|Date(s):||December 13, 1862 to November 1, 1867|
|Location(s):||Raleigh, North Carolina|
|Tag(s):||Economy, Civil War, courts|
|Course:||“The Civil War and Reconstruction,” Juniata College|
In 1867, the Supreme Court of North Carolina presided over the case Phillips v Hooker. Five years prior, John R. Phillips set out to purchase a house and lot owned by one Mrs. Hooker. Working through an agent for Mrs. Hooker, Amos Harvey, Phillips purchased the homestead for $2500 in cash. Everything was written out in a contract notarized by L. H. Alredge. A simple, yet legally sound deed transferred the property from Mrs. Hooker to John Phillips. The only problem was, it was paid for in Confederate bank notes. This seemed perfectly fine in 1862 with the war being waged and the Confederate States holding their own against the Union forces. In 1867, after the defeat of the Confederacy and the official labeling of the CSA as treason, Confederate bank notes thought to be ‘illegal tender’. As a result, Mrs. Hooker tried to take her land back on the grounds that the contract was invalid and she had not been paid in acceptable currency. Phillips disputed this and the two found themselves before the Supreme Court of North Carolina.
The question the Court had to discuss was the validity of the transaction using rebel currency. Did the rebel bank notes hold real value or were they worthless prints from a defunct government? In a way, they were both.
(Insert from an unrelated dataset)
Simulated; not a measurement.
{"material": "amorphous Si₃N₄", "defect": "Sc in place of Si", "method": "These results are calculated by density functional theory, in the hybrid HSE06 unless a key names another functional. The film is modelled by 6 periodic cells, with no surface, which were chosen from 32 for a low energy, a wide gap and few dangling bonds. First learned NEP potentials quenched them from the melt at about 20 K/ps and a chosen density, with springs against gas molecules, and the learned PET-MAD-S 1.6 annealed those. r²SCAN then aged each by keeping whichever of over 100 local disturbances lowered it, and r²SCAN+rVV10 relaxed it to zero stress. Plain r²SCAN then relaxed its atoms once more. Each site is a random Si atom of a cell. The film only relaxes about the defect, and isn't melted or annealed with it, so an impurity that was there during growth may be bonded otherwise. Our plane-wave PAW DFT code relaxed each charge at fixed volume and spin, first in r²SCAN (500 eV) from distorted starts and from the neighbouring charges' structures, and then in HSE06 (450 eV) from the best of those, at Γ. Spin–orbit coupling and zero-point motion are left out. Charged cells have Kumagai and Oba's correction, and vertical levels that of Gake et al., both in our own code, with the film's dielectric constants from perturbation theory in r²SCAN, at Γ in one to three of its cells.", "known_error": "In our tests, mostly on vacancies, H and main-group guests in oxides and nitrides, a site's thermodynamic level in HSE06 moved by 0.05 eV in VASP at the same structures (root mean square), by 0.2 in a cell four times as large, and by 0.2 with 60% more starts, which moved a mean of six sites by 0.1. Most hardly moved, and a few by 1 eV or more. Those starts moved HSE06's vertical levels by 0.4 eV, and formation energies in both HSE06 and r²SCAN by 0.2, apart from two sites in Si₃N₄. Where we compared them, HSE06's gaps of such cells lay from about 1.5 eV under measured ones (SiO₂ and AlN) to about 1 over (Nb₂O₅), so whether a level near an edge is in a real film's gap isn't settled.", "check_against_measurements": "We found no measured level of an identified defect in an amorphous nitride. In HSE06, eleven vertical levels in amorphous oxides were 0.9 eV from measured absorption, photoemission and detrapping energies (root mean square), which misses our bar of 0.6, though an absorption also has the attraction that these leave out. The error in a change was 1.2 eV, against 2.1 for predicting none. HSE06's thermodynamic levels in two silicate glasses failed against redox potentials in melts: under 80% of pairs were in order, and changes were worse than predicting none. A melt compensates each charge and these cells don't, and the errors follow the defect's charge, by about 1 eV for each unit.", "definitions": "A level is the Fermi level at which two relaxed charges are equal in energy, whatever barrier lies between them. A vertical level keeps the atoms of its first charge, and has no attraction between electron and hole. Each method's edges are its own highest filled and lowest empty levels of the same cell with nothing added. They can be tail states, and they and the film's own traps can lie on the miscoordinated atoms that a fast quench leaves. U is the level at which a charge gains an electron less that at which it loses one. It is given only at sites where every carrier is on or beside the defect, and the spin on the Sc changes in both steps with no bond between anions made or broken, so its mean needn't be the difference of the mean levels. A carrier counts as spread if under about half of it lies in a sphere of 15 atoms' volume. So small a cell can't hold a shallow, hydrogen-like state. A state with no unpaired electron is spin-restricted. Each method has its own state of each charge, which is the lowest that it found, except that one with a spread carrier has to be 0.7 eV lower to count, and one with a carrier trapped elsewhere 0.5 eV. Charges that weren't tried can be lower, as the film itself can trap further carriers. A bond is any contact within 0.45 Å of the covalent radii's sum that no third atom bridges at over 80°. Formation energies have the Fermi level at the method's own valence edge, and exchange atoms with hcp Sc and Si. They leave out what the glass itself gained, where undoing the defect shows a gain. If the Sc held all the change, its formal valence would be the charge plus 4. An atom's spin or share is that in its Voronoi cell.", "charges_tried": ["0", "−1"], "site": "4 of 6", "place_angstrom": [8.53, 1.32, 7.27], "bonds_of_the_Si_that_was_there_in_r2scan": "N at 1.69, N at 1.72, N at 1.72, N at 1.79 Å", "the_host_cells_atoms_by_number_of_bonds_in_r2scan": {"N": {"2": 3, "3": 56, "4": 5}, "Si": {"4": 46, "5": 2}}, "structure_before_relaxing_made_from_the_r2scan_host": {"lattice_angstrom": [[10.895, -0.11, -0.23], [-0.111, 10.593, 0.037], [-0.231, 0.037, 10.568]], "positions_angstrom": {"N1": [8.18, 4.23, 0.93], "N2": [6.52, 0.1, 9.46], "N3": [7.82, 9.2, 4.79], "N4": [3.16, 2.53, 0.58], "N5": [0.16, 4.86, 8.09], "N6": [5.73, 0.32, 6.84], "N7": [5.23, 3.56, 2.25], "N8": [5.9, 0.13, 4.06], "N9": [1.57, 10.33, 7.78], "N10": [7.11, 6.58, 0.59], "N11": [5.29, 4.15, 7.15], "N12": [2.09, 9.65, 10.44], "N13": [7.27, 9.54, 2.02], "N14": [4.32, 7.58, 6.56], "N15": [3.23, 3.65, 5.17], "N16": [2.48, 4.24, 2.72], "N17": [7.47, 2.34, 8.16], "N18": [1.25, 0.19, 2.22], "N19": [9.86, 2.35, 6.88], "N20": [9.54, 6.27, 9.98], "N21": [8.59, 1.46, 0.4], "N22": [4.88, 6.47, 9.06], "N23": [1.02, 7.09, 6.51], "N24": [9.58, 3.28, 4.01], "N25": [4.81, 5.26, 4.49], "N26": [6.9, 1.74, 2.34], "N27": [1.92, 1.7, 6.45], "N28": [6.91, 8.38, 7.76], "N29": [8.71, 10.39, 7.96], "N30": [4.51, 9.2, 8.72], "N31": [4.66, 8.19, 0.63], "N32": [4.71, 6.1, 1.79], "N33": [8.92, 7.16, 2.11], "N34": [7.29, 5.13, 8.63], "N35": [2.18, 9.92, 4.8], "N36": [9.76, 3.53, 9.56], "N37": [10.87, 2.75, 1.55], "N38": [7.17, 5.26, 3.31], "N39": [8.37, 8.78, 10.25], "N40": [5.85, 2.62, 10.38], "N41": [7.79, 4.11, 5.99], "N42": [1.22, 1.8, 4.05], "N43": [1.27, 2.48, 8.97], "N44": [5.33, 8.03, 3.6], "N45": [9.33, 7.93, 6.5], "N46": [3.6, 4.05, 9.38], "N47": [-0.28, 8.82, 8.97], "N48": [2.66, 8.55, 2.48], "N49": [1.31, 4.8, 0.21], "N50": [10.42, 10.21, 5.78], "N51": [2.99, 6.85, 4.39], "N52": [9.47, 0.51, 3.03], "N53": [5.72, 2.46, 4.88], "N54": [2.82, 5.52, 7.28], "N55": [0.02, 5.5, 2.73], "N56": [2.38, 7.81, 8.79], "N57": [3.78, 1.49, 3.0], "N58": [8.13, 1.24, 5.53], "N59": [3.88, 1.31, 8.79], "N60": [9.49, 5.95, 4.81], "N61": [0.95, 4.51, 5.32], "N62": [0.29, 7.95, 4.06], "N63": [0.25, 8.2, 1.18], "N64": [6.75, 6.78, 5.57], "Si65": [7.53, 9.54, 8.91], "Si66": [2.08, 3.61, 10.06], "Si67": [6.29, 0.96, 5.51], "Si68": [5.5, 5.11, 2.94], "Si69": [5.27, 7.87, 7.98], "Si70": [10.62, 7.15, 2.35], "Si71": [8.03, 5.71, 1.96], "Si72": [4.94, 7.01, 5.02], "Si73": [5.34, 6.65, 0.23], "Si74": [1.35, 0.1, 6.06], "Si75": [7.65, 8.09, 6.18], "Si76": [7.79, 5.53, 4.99], "Si77": [4.2, 5.05, 8.19], "Si78": [5.13, 0.16, 8.33], "Si79": [10.46, 7.28, 5.35], "Si80": [6.63, 3.06, 1.33], "Si81": [-0.21, 3.17, 8.38], "Si82": [4.85, 3.74, 5.55], "Si83": [8.1, 0.59, 1.91], "Si84": [1.75, 2.88, 5.28], "Si85": [2.38, 0.58, 3.5], "Si86": [2.02, 8.28, 4.08], "Si87": [7.11, 1.65, 9.69], "Si88": [3.44, 8.7, 9.91], "Si89": [10.62, 5.05, 9.49], "Si90": [6.99, 3.97, 7.55], "Si91": [8.9, 2.9, 5.45], "Si92": [9.89, 9.35, 7.28], "Si93": [9.53, 2.9, 0.5], "Si94": [7.93, 5.56, 10.0], "Si95": [7.91, 8.21, 1.15], "Si96": [9.12, -0.08, 4.68], "Si97": [0.98, 4.37, 1.87], "Si98": [1.35, 9.15, 8.96], "Si99": [4.19, 7.75, 2.26], "Si100": [2.68, 7.22, 7.19], "Si101": [3.54, 2.98, 2.14], "Si102": [11.0, 1.32, 2.58], "Si103": [2.93, 5.1, 4.26], "Si104": [5.48, 1.63, 3.37], "Si105": [6.51, 9.3, 3.63], "Si106": [1.56, 9.36, 1.39], "Si107": [1.18, 5.39, 6.84], "Si108": [2.27, 1.35, 8.1], "Si109": [10.42, 4.69, 4.07], "Si110": [9.9, 7.98, 10.1], "Si111": [4.21, 2.55, 9.93], "Sc112": [8.53, 1.32, 7.27]}}, "gap_in_hse06_ev": 4.14, "gap_in_r2scan_ev": 3.26, "levels": [{"charges": "0/−1", "above_valence_edge_in_hse06_ev": 0.59, "below_conduction_edge_in_hse06_ev": 3.55, "above_valence_edge_in_r2scan_ev": 0.13, "notes_on_hse06": ["Here a carrier lies mainly on the film's atoms beyond the defect's first neighbours at charge 0, in a trap that the film has anyway or that the defect made."]}], "states_in_hse06": [{"charge": "0", "unpaired_electrons": 1, "carriers": "some trapped elsewhere in the film", "lowest_of_the_charges_tried_at_fermi_levels": "below 0.59 eV", "formation_energy_in_r2scan_ev": 1.18, "bonds_of_the_added_Sc": "N at 1.93, N at 2.03, N at 2.11, N at 2.12, N at 2.26, N at 2.73 Å", "atoms_with_most_spin": [{"atom": "N34", "spin": 0.58, "from_the_added_atom_angstrom": 4.3, "bonds": "Si at 1.62, Si at 1.67 Å"}, {"atom": "N17", "spin": 0.24, "from_the_added_atom_angstrom": 2.0, "bonds": "Si at 1.68, Si at 1.70, Sc at 2.03 Å"}], "unpaired_electrons_tried_in_either_method": [1], "starts": {"HSE06": 3, "r²SCAN": 9}, "largest_force_ev_per_angstrom": 0.017, "relaxed_positions_of_atoms_that_moved_over_0.15_angstrom": {"N2": [6.67, 0.18, 9.39], "N6": [6.1, 0.55, 6.94], "N17": [7.35, 2.71, 8.47], "N29": [8.84, 10.15, 8.07], "N40": [5.74, 2.53, 10.55], "N47": [-0.2, 8.64, 8.96], "N58": [8.14, 1.26, 5.29], "Si87": [7.07, 1.75, 9.82], "Sc112": [8.21, 1.21, 7.39]}}, {"charge": "−1", "unpaired_electrons": 0, "lowest_of_the_charges_tried_at_fermi_levels": "above 0.59 eV", "formation_energy_in_r2scan_ev": 1.31, "correction_included_in_hse06_ev": 0.12, "bonds_of_the_added_Sc": "N at 1.94, N at 2.00, N at 2.11, N at 2.15, N at 2.27, N at 2.71 Å", "unpaired_electrons_tried_in_either_method": [0], "starts": {"HSE06": 1, "r²SCAN": 7}, "largest_force_ev_per_angstrom": 0.008, "relaxed_positions_of_atoms_that_moved_over_0.15_angstrom": {"N2": [6.66, 0.16, 9.39], "N6": [6.05, 0.51, 6.91], "N17": [7.34, 2.69, 8.47], "N29": [8.84, 10.17, 8.07], "N34": [7.35, 5.42, 8.53], "N40": [5.74, 2.5, 10.56], "N47": [-0.21, 8.65, 8.96], "N58": [8.13, 1.26, 5.28], "Si87": [7.07, 1.75, 9.8], "Si90": [7.0, 4.12, 7.6], "Sc112": [8.15, 1.22, 7.39]}}]}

The bank notes, at their height, could exchange a dollar of gold for under two dollars. By putting the Confederate bank note to the gold standard, it allowed for quick exchange and transaction, while also backing the notes in a currency useable in any part of the world (provided the bank in question actually had the gold to back it up). With the defeat of the Confederate States of America, the “Confederate” banks no longer existed so the notes became relatively worthless. Became being the operative word. From 1861 until the end of the war, the Confederate bank note was legal tender in any of the Confederate States and could be used for taxes and other exchanges within the Confederacy. After that, the United States had to take stock on the Confederate bank notes and allowed exchanges for Union greenbacks in certain situations, like in New Orleans, after the war had ended. That said, the Confederate notes themselves were never actually declared illegal; rather, they were lumped together with the legislation nullifying contracts that attempted to aid the rebellion. This legal condition appeared in the Supreme Court’s decision: “The Convention was prompt to declare that the rebellion and everything in aid of it was illegal. And it declared void all contracts which were in aid of it; but it did not declare void all contracts, the consideration of which were Confederate treasury notes.” As Phillips’s exchange with Mrs. Hooker did not aid the Rebellion’s cause and was just a land transfer, it remained in effect. The Court ruled in favor of Phillips.